------ Passage ------

October 24, 2014 by Dr. Jon Warner in Presentation Skills

Dealing with Tough Questions

Some questions are very easy to answer and we simply take them in our stride. But this is not always the case, especially when an individual is in a leadership position. We therefore need to be better prepared or mentally ready to answer tough questions that may be put to us from time to time.

Although we can’t predict what questions we may be asked in detail, or how “tough” they may be, we can think about the different business stakeholders that may be interested in asking questions and then at the kind of questions that they may be interested in putting in response to any particular communication or presentation. Once we have done this, our best approach is then to be as prepared as possible in our approach. To help do this, in the list that follows are 10 handling strategies that you may draw upon to deal with almost any tough question that might be asked:

1. Establish the Question-asking Ground-rules

You can help yourself greatly with potentially difficult questions simply by establishing the ground-rules for questions at the outset.  For example, you can ask people to table questions in advance (not always possible but sometimes critical), get them to wait until the end of a talk, only ask one question at a time, and/or stay on topic as much as possible. The point here is to gain as much control as you can at the beginning.

------

To do:
Using the passage on dealing with tough questions, answer the following.
1. On what date was it posted?
2. How many handling strategies does it say are in the list?
3. What is the point of establishing ground-rules at the outset?

------ Information provided ------

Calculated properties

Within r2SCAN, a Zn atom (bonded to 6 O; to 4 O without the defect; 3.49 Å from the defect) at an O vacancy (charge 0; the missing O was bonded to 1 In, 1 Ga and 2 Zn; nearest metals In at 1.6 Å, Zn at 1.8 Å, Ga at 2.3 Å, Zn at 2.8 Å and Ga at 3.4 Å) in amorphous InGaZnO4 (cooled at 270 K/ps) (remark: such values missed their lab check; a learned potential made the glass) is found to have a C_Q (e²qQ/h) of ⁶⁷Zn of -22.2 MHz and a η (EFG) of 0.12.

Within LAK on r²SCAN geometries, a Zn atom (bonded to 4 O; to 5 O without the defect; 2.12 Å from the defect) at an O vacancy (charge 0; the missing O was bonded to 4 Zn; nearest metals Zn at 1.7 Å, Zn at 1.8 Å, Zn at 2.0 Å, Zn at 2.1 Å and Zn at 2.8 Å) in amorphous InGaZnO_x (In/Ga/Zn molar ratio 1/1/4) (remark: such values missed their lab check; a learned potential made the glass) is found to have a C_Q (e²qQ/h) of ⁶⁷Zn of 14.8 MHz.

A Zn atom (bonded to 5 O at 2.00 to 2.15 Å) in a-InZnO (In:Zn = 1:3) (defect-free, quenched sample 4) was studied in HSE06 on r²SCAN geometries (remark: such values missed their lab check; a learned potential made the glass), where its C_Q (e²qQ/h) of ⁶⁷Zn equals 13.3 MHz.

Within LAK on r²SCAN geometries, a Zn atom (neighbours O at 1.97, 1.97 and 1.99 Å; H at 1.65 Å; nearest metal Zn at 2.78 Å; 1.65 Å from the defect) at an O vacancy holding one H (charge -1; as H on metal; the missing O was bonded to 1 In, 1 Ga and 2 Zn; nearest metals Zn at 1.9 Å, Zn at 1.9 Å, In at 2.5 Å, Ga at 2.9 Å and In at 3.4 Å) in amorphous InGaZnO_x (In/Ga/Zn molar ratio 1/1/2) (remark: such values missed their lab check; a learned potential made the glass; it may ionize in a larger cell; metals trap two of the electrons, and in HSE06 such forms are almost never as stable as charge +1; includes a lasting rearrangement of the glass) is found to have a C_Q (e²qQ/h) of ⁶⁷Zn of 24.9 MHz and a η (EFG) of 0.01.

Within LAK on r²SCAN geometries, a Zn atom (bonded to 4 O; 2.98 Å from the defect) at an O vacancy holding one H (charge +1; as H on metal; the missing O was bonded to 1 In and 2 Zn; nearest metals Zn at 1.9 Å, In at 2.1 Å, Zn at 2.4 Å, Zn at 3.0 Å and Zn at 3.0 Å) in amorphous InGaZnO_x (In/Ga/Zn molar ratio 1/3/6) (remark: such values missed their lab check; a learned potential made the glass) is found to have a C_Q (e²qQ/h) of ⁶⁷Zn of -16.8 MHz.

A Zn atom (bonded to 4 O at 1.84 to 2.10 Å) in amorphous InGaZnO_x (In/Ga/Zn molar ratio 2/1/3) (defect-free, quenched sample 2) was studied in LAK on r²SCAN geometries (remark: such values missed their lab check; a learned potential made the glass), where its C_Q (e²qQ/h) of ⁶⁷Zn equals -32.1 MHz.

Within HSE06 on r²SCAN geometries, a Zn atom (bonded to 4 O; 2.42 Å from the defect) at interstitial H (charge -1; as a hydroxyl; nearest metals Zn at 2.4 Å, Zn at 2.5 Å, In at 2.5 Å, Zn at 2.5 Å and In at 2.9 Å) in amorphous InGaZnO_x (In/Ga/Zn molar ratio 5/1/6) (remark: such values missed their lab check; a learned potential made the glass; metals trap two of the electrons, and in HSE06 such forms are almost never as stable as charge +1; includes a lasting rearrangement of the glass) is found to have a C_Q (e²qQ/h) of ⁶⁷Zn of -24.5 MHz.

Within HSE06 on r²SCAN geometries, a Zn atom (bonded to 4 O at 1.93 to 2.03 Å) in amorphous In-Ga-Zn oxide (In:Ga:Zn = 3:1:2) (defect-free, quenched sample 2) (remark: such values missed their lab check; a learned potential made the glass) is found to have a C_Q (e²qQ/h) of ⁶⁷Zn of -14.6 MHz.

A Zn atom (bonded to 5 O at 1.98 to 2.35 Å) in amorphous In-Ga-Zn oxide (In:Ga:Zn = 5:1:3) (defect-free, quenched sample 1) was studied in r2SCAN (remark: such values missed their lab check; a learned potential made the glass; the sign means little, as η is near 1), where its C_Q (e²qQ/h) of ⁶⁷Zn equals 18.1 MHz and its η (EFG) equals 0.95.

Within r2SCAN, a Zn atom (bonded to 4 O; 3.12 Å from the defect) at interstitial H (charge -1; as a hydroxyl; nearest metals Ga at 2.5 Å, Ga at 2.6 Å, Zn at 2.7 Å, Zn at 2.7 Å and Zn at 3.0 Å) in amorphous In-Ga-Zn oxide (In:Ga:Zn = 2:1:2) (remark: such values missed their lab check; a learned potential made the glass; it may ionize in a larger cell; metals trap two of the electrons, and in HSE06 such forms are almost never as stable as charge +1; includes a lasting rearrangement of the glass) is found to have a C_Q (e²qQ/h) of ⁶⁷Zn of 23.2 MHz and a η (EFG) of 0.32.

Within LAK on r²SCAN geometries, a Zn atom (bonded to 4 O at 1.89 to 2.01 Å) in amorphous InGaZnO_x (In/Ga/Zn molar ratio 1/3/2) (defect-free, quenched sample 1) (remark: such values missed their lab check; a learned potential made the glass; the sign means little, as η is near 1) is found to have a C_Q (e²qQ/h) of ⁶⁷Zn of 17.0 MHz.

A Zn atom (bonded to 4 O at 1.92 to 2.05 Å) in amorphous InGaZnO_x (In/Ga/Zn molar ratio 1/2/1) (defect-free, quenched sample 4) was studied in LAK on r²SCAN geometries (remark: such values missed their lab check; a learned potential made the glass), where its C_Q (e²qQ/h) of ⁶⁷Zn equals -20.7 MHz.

------

Answer for this exercise:
1. October 24, 2014
2. 10
3. To gain as much control as you can at the beginning